The semantics for our schema is compatible with prevailing scientific practice.
The schemas we work with follow a relatively standard semantic pattern that may be called Entities, Properties, Values:
- Entities. Every table is associated with one specific type of entity/thing, with a documented definition. At a minimum the definition should be sufficient for the reader to know how, in principle, to identify the set of entities of that type present in a given real-life context. Ideally each instance is borne by a definite spatiotemporal extent, consistent with a strong principle of ontological realism. Every row of the table, or record, should correspond to exactly 1 element from this set. Such tables are generally assumed to be incomplete, not necessarily containing a record for all elements in the set.
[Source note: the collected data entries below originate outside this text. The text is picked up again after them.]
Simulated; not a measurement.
{"formula": "WMoCr", "space_group": "P3m1", "property": "magnetic ground state among collinear orders", "method": {"name": "r²SCAN", "program": "dft", "known_error": "On metals of V to Ni other than oxides and halides in our tests, it told rightly whether a magnet has a net moment or is an antiferromagnet in 82 of 96, made strong magnets' net moments 14% too large on average, and gave moments to 13 of 22 that have no magnetic order. Its competing phases and elements may have used any of our builds. Put on one zero, their energies agreed within 0.13 meV per atom in nine of ten, but about one magnetic run in fifty ended in another state."}, "notes": ["The moments are spins alone, and a site's is that within a sphere whose radius is about 0.4 of its atom's shortest bond.", "A label such as W1 counts that element's sites, in the structure's order.", "Moments that are too large can reverse the polarisation's sign, as they do in iron.", "r²SCAN puts the magnetic metals Cr, Fe and Co too low in energy beside many of their compounds, so one that has been made can seem unstable, most of all where that element is among its competing phases.", "In our tests r²SCAN made most magnetic metals' net moments too large, a few by over half. A weak moment can be several times too large, and even a large one may not be real."], "caution": "Some of these results are doubtful; see the notes after them.", "values": {"magnetic_order": "ferromagnetic", "kind_of_order_is_decided_in_this_method": true, "net_moment_μB_per_formula_unit": 0.24, "magnetisation_T": 0.063, "site_moments_μB": {"W1": -0.22, "W2": -0.2, "Mo1": 0.13, "Mo2": -0.26, "Cr1": 0.6, "Cr2": 0.56}, "spin_polarisation_at_fermi_level_percent": -17, "list_of_orders": [{"order": "parallel spins", "energy_meV_per_magnetic_atom": 0}, {"order": "no moments", "energy_meV_per_magnetic_atom": 9.5}]}, "structure": {"cell": {"a": 4.33, "c": 5.32}, "sites": [["W", "1a", 0, 0, 0], ["W", "1b", "1/3", "2/3", 0.3237], ["Mo", "1a", 0, 0, 0.4996], ["Mo", "1c", "2/3", "1/3", 0.6719], ["Cr", "1b", "1/3", "2/3", 0.8355], ["Cr", "1c", "2/3", "1/3", 0.161]], "relaxed_in": "r²SCAN", "starting_structure": "a calculated one from the Alexandria database"}, "ground_state": {"method": "r²SCAN", "program": "dft", "energy_above_hull_meV_per_atom": 143}, "notes_on_the_results": {"notes": ["By their coarse meshes of k-points, the list's energies can be several meV off.", "The polarisation is averaged over about 0.1 eV, and is negative since it favours the minority spin.", "The opposed moments on Mo are too small to count in the order's name, and over 0.5 μB they would make it ferrimagnetic. DFT often gives a metal weak moments that the real one lacks, so this one's may not be real.", "This is the lowest state found from 39 collinear starts. The list's distances and energies, per Cr, are from rougher runs with fewer k-points, on the structure relaxed from parallel spins. With the two compared states relaxed and with the full k-points, the best other state lies 5.2 meV per Cr higher.", "Its bands and formation energy have no values with spin–orbit coupling, since the further runs for that didn't find the crystal's magnetic state again."]}}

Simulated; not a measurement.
{"formula": "Ca2Al3O5(OH)3", "space_group": "Cmce", "property": "effective masses", "method": {"name": "r²SCAN without spin–orbit coupling or phonons, as the bare bands' conductivity masses, averaged over each edge's carriers at 300 K", "program": "The DFT code and BoltzTraP2 26.3.1", "known_error": "We have no test on bands as narrow as its holes', whose masses depend strongly on the functional, and whose real carriers often hop as small polarons, while in our tests the electrons' masses of 12 semiconductors were 8% off HSE06's."}, "notes": ["A carrier's mass is the harmonic mean over directions.", "The distance to the next band is the least at one k-point, among the states within 0.1 eV of the edge.", "A density-of-states mass gives the effective density of states at 300 K, and can lie under the conductivity mass where a band isn't parabolic.", "Coordinates of k are in the reciprocal axes of the conventional cell.", "The remaining notes are on the crystal's structure and ground state.", "The gap in r²SCAN is typically 20 to 30% too narrow, by our tests."], "structure": {"cell": {"a": 12.811, "b": 8.846, "c": 12.391}, "sites": [["Ca", "8d", 0.1417, 0, 0], ["Ca", "8f", 0, 0.2135, 0.3499], ["Al", "8e", 0.25, 0.1125, 0.25], ["Al", "16g", 0.1228, 0.1355, 0.6295], ["O", "8f", 0, 0.0334, 0.8888], ["O", "8f", 0, 0.0514, 0.6458], ["O", "16g", 0.1301, 0.2228, 0.4982], ["O", "16g", 0.1382, 0.2217, 0.225], ["O", "16g", 0.221, 0.0046, 0.3668], ["H", "8f", 0, 0.0131, 0.1813], ["H", "16g", 0.1729, 0.1582, 0.4514]], "relaxed_in": "r²SCAN", "starting_structure": "a calculated one from the Materials Project"}, "values": {"electron_mass_mₑ": 0.45, "electron_masses_by_direction_mₑ": {"along b": 0.44, "along c": 0.44, "along a": 0.46}, "electron_density_of_states_mass_mₑ": 0.44, "effective_density_of_conduction_states_at_300_K_per_cm3": 7.4e+18, "conduction_bottom_at": "Γ", "distance_to_the_next_conduction_band_eV": 1.07, "hole_mass_mₑ": 8.1, "hole_masses_by_direction_mₑ": {"along a": 6.5, "along b": 7.2, "along c": 13}, "hole_density_of_states_mass_mₑ": 5.9, "effective_density_of_valence_states_at_300_K_per_cm3": 3.6e+20, "valence_top_at": "zone-boundary point k = (1, 0, 0)", "distance_to_the_next_valence_band_eV": 0.0}, "ground_state": {"method": "r²SCAN", "program": "dft", "energy_above_hull_meV_per_atom": 0, "magnetic_order": "none"}, "run_times": {"this_property": ["r²SCAN single point with band energies, 5 runs (64 atoms, 18 k-points): from 20 s (bands at 24 k-points) to 87 s (bands at 151 k-points) on 16 vCPUs (AMD EPYC), summing to 5.8 min.", "BoltzTraP2, band interpolation and Boltzmann transport (64 atoms, 14 bands, 253 irreducible k-points): 4 s on 4 vCPUs (AMD EPYC).", "Together these used 93 vCPU-minutes."]}}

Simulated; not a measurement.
{"formula": "Hf4Mo2Ga3C3", "space_group": "C2/c", "property": "orbital make-up of the electronic states", "method": {"name": "r²SCAN, with Löwdin's projections of the states", "program": "our DFT code", "known_error": "In our tests on 61 crystals, our DFT code and VASP agreed within 0.05 eV on a centre and 1 point on a share nine times in ten, but another choice of orbitals often changes a share by 10 to 60% of itself, and typically moves a centre by 0.1 eV, or by 0.3 for an early metal's d and 0.7 for a metal's p."}, "notes": ["Our DFT code projects the states on free atoms' orbitals, made orthogonal by Löwdin's method, and our own script averages over energy, so counts and shares are approximate.", "A shell's centre is the mean energy of the middle 80% of its filled states, over all its element's atoms, and its marks are the means around their 10% and 90% points. Its count includes its share of the bonds, so a formally empty shell has one too.", "Energies are from the Fermi level, and states are counted down to −17 eV. A shell may have gaps between its marks, so its centre is a mean and needn't be a level. Weight in a distant band can pull a mark far out, and the centre too.", "Densities of states are of both spins, and are converged to about 5%, except beside narrow peaks and in dips. Those at the Fermi level are averaged over about 0.1 eV, so beside a steep edge they take in its tail.", "The rest of the states lies in shells that aren't named, such as most elements' outer s, or in no orbital, as between the atoms. Most metals' empty p shells aren't projected on, so their neighbours' counts and shares take in part of that weight.", "These states are calculated without spin–orbit coupling, which would split Hf 5d."], "structure": {"cell": {"a": 9.552, "b": 5.53, "c": 13.885, "beta": 103.25}, "sites": [["Hf", "8f", 0.1151, 0.0809, 0.0962], ["Hf", "8f", 0.2169, 0.0853, 0.4038], ["Mo", "8f", 0.0595, 0.4144, 0.9191], ["Ga", "4e", 0, 0.8681, 0.25], ["Ga", "8f", 0.1431, 0.442, 0.2492], ["C", "4c", 0.25, 0.25, 0], ["C", "8f", 0.0832, 0.2502, 0.5]], "relaxed_in": "r²SCAN", "starting_structure": "a calculated one from the Open Quantum Materials Database"}, "values": {"filled_shells": {"Hf 5d": {"electrons_per_atom": 2.9, "centre_eV": -3.39, "lower_mark_eV": null, "upper_mark_eV": -0.8}, "Mo 4d": {"electrons_per_atom": 5.1, "centre_eV": -3.27, "lower_mark_eV": -7.3, "upper_mark_eV": -0.8}, "Ga 4s": {"electrons_per_atom": 1.1, "centre_eV": -6.68, "lower_mark_eV": -9.2, "upper_mark_eV": -3.3}, "Ga 4p": {"electrons_per_atom": 2.2, "centre_eV": -3.11, "lower_mark_eV": -7.5, "upper_mark_eV": -1.2}, "C 2p": {"electrons_per_atom": 3.2, "centre_eV": -4.49, "lower_mark_eV": -6.1, "upper_mark_eV": -2.6}}, "states_at_the_fermi_level_per_eV_per_atom": 0.27, "mean_states_per_eV_per_atom_in_ranges_from_the_fermi_level": {"−1.5 to 0 eV": 0.34, "−0.3 to 0 eV": 0.23, "0 to 0.3 eV": 0.38, "0 to 1.5 eV": 0.46}, "shares_at_the_fermi_level_percent": {"Hf 5d": 41, "Mo 4d": 36, "Ga 4p": 12, "C 2p": 6, "Ga 4s": 1, "the rest": 4}, "states_at_the_fermi_level_per_eV_per_atom_of_its_element": {"Hf 5d": 0.34, "Mo 4d": 0.59, "Ga 4s": 0.012, "Ga 4p": 0.13, "C 2p": 0.065}}, "ground_state": {"method": "r²SCAN", "program": "our DFT code", "energy_above_hull_meV_per_atom": 50, "magnetic_order": "none"}, "notes_on_the_results": {"notes": ["Part of Hf 5d lies far down, among the s bands, which pull its lower mark down to −8.8 eV, so that isn't given as a value.", "Within 1.5 eV of the Fermi level the density of states, per eV and atom and averaged over about 0.1 eV, is highest (0.52) at +0.80 eV. Within 1.5 eV of the Fermi level it is lowest (0.20) at −0.35 eV."]}, "run_times": {"this_property": ["Our DFT code, r²SCAN single point with density of states (24 atoms, 192 k-points, 980-point k-mesh for the density of states): 5.7 min on 16 vCPUs (Intel Xeon)."]}}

- Properties. Every column of a table corresponds to one kind of property that makes sense for the given entity type, with a documented definition. In functional terms, what this really means is that the definition should be sufficient for the reader to know how, in principle, to identify when a real-life entity has a given value for this property.
- Values. Each value should have a definition that is sufficient for the reader to know how, in principle, to identify when a real-life entity has this specific value for the given property.
Thus the schema will refer to 3 types of patterns – entities, properties, and values – and each will have their own documentation in the library of definitional annotations.
Note: The distinction between properties and values may be a matter of convenience. In case of a property with a small, idiosyncratic value set, the property may be disintegrated into distinct disjunctive properties, and the values deprecated. Or, the other way around, many related disjunctive properties may be bound together into a property and new values minted in place of the former properties.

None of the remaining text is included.